Kiesel provides no persuasive reason for rejecting the “necessity element” established in Kovel and applied by district courts in the Ninth Circuit. Additionally, the Court notes that the Montana Supreme Court has imposed a similar requirement in the analogous context of the common interest doctrine. American Zurich, 280 P.3d at 245 (holding that where the parties are engaged in a joint effort with respect to a common legal interest, disclosures to a third party “may be privileged if communicating with the third party is ‘necessary for the client to obtain informed legal advice'”) (italics in original and citations omitted).

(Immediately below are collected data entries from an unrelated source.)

DFT results

Formula	Space group	Case	Theory	Remark	Result	experimental value
tetragonal FeBiO3	-	+3% uniaxial strain along [100]	r²SCAN+rVV10	-	maximum local spin moment 3.940 Bohr magnetons; energy relative to the unstrained structure 5.306 meV per atom; axial stress under uniaxial loading (tensile positive) 4.507 GPa	unstrained FeBiO3 (R3c): ordered moment = 3.8 μB (for Fe, approximate)
demicheleite-(Br) (BiSBr)	-	+3.6% biaxial strain in the (010) plane	DFT-LDA	-	CBM effective mass 0.37 m_e	-
orthorhombic CuC2N3	Pnma	+2% biaxial strain in the (001) plane, other dimensions held	r2SCAN meta-GGA	-	theoretical energy band gap 3.0 eV	-
MgMoN2	P63/mmc	-	PET-OMAD-S (machine-learned potential)	-	average volume per atom 10 Å³ per atom	volume = 9.68 Å³/atom (298 K, diffraction)
orthorhombic CuSrO2	Cmcm	-2.4% uniaxial strain along [001]	HSE06 hybrid DFT	-	theoretical energy band gap 0.0 eV	unstrained CuSrO2 (Cmcm): band gap = 1.42 eV (single crystal, 300 K, polarized absorption)
MoWO6	P4mm	-3% biaxial strain in the (001) plane	DFT (PBEsol)	-	energy relative to the unstrained structure 32.33 meV per atom; mean in-plane stress σ_∥ (positive = tensile) -11.54 GPa	-
Hf3ZrO8	Amm2	+2% biaxial strain in the (001) plane	TM	-	average volume per atom 11 Å³ per atom	-
Ge5Si10C	P3m1	-	MACE-MPA-0 (machine-learned potential)	-	E_form 0.1 eV per atom	-
CoFeAs	F-43m	-	rSCAN	-	D(E) averaged from about 0.2 eV below to about 0.2 eV above E_F 1.388 states/eV per atom; ⟨v_F⟩ 2.737 10⁵ m/s; spin polarisation of the electronic states near the Fermi level -50.60 %; maximum local spin moment 2.555 Bohr magnetons	-
hexagonal Zr5HfS6	P-62m	-	DFT (PBEsol)	-	D(E) averaged from about 0.4 eV below to about 0.4 eV above E_F 0.402 states/eV per atom; G_Hill 54.38 GPa; VRH-averaged elastic modulus E 143.1 GPa; c11 176.2 GPa; c12 109.5 GPa; c13 91.82 GPa	-
LiH4PCO3	P21/c	+1.2% uniaxial strain along [010]	r²SCAN+D3(BJ)	doubtful: the cell may not be fully relaxed	average transverse strain -0.506 %	-
half-Heusler BiNiHo	-	-	DFT (PBEsol)	-	net magnetization 1.3 μB/atom	-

Accordingly, as the party asserting the attorney-client privilege, Kiesel must show that (1) the communications involving Alexander were made for the purpose of obtaining legal advice from Kiesel's counsel and (2) Alexander's involvement was nearly indispensable or served some specialized purpose in facilitating the attorney-client communications.

Kiesel's Privilege Log asserts the attorney-client privilege as a basis for withholding several email exchanges involving (1) Kiesel, Alexander, and Kiesel's attorney; and (3) Alexander and Kiesel's attorney. (Doc. 34-1). Having conducted its camera review of these materials, the Court finds that Kiesel has not met his burden, with some exceptions, of showing that the withheld communications are protected.

Erika Hayflick, who is a manager of Plaintiff Montana Woods, and staff members employed by Kiesel's counsel also participated in some of these conversations. As Hyde apparently agrees, participation by these individuals did not waive the attorney-client privilege. See Upjohn Co. v. United States, 449 U.S. 383, 391 (1981).

As discussed above, Kiesel retained Alexander to assist in the investigation, design, and eventual construction of a residential home on the Property. Generally speaking, the withheld communications include factual information regarding the discovery and location of the utility lines on the Property, and address possible solutions. The Court nevertheless assumes for present purposes that the communications at issue were made for the purpose of obtaining legal advice.

But even assuming the withheld communications were made for the purpose of obtaining legal advice, the Court finds that Kiesel has not demonstrated that Alexander's presence was reasonably necessary for effective consultation between the Kiesel and his attorney. To the extent Kiesel asserts that Alexander's involvement in the withheld communications was necessary because “he is the ‘best historian' regarding the facts giving rise to this lawsuit” (Doc. 34 at 25), the Court is not persuaded.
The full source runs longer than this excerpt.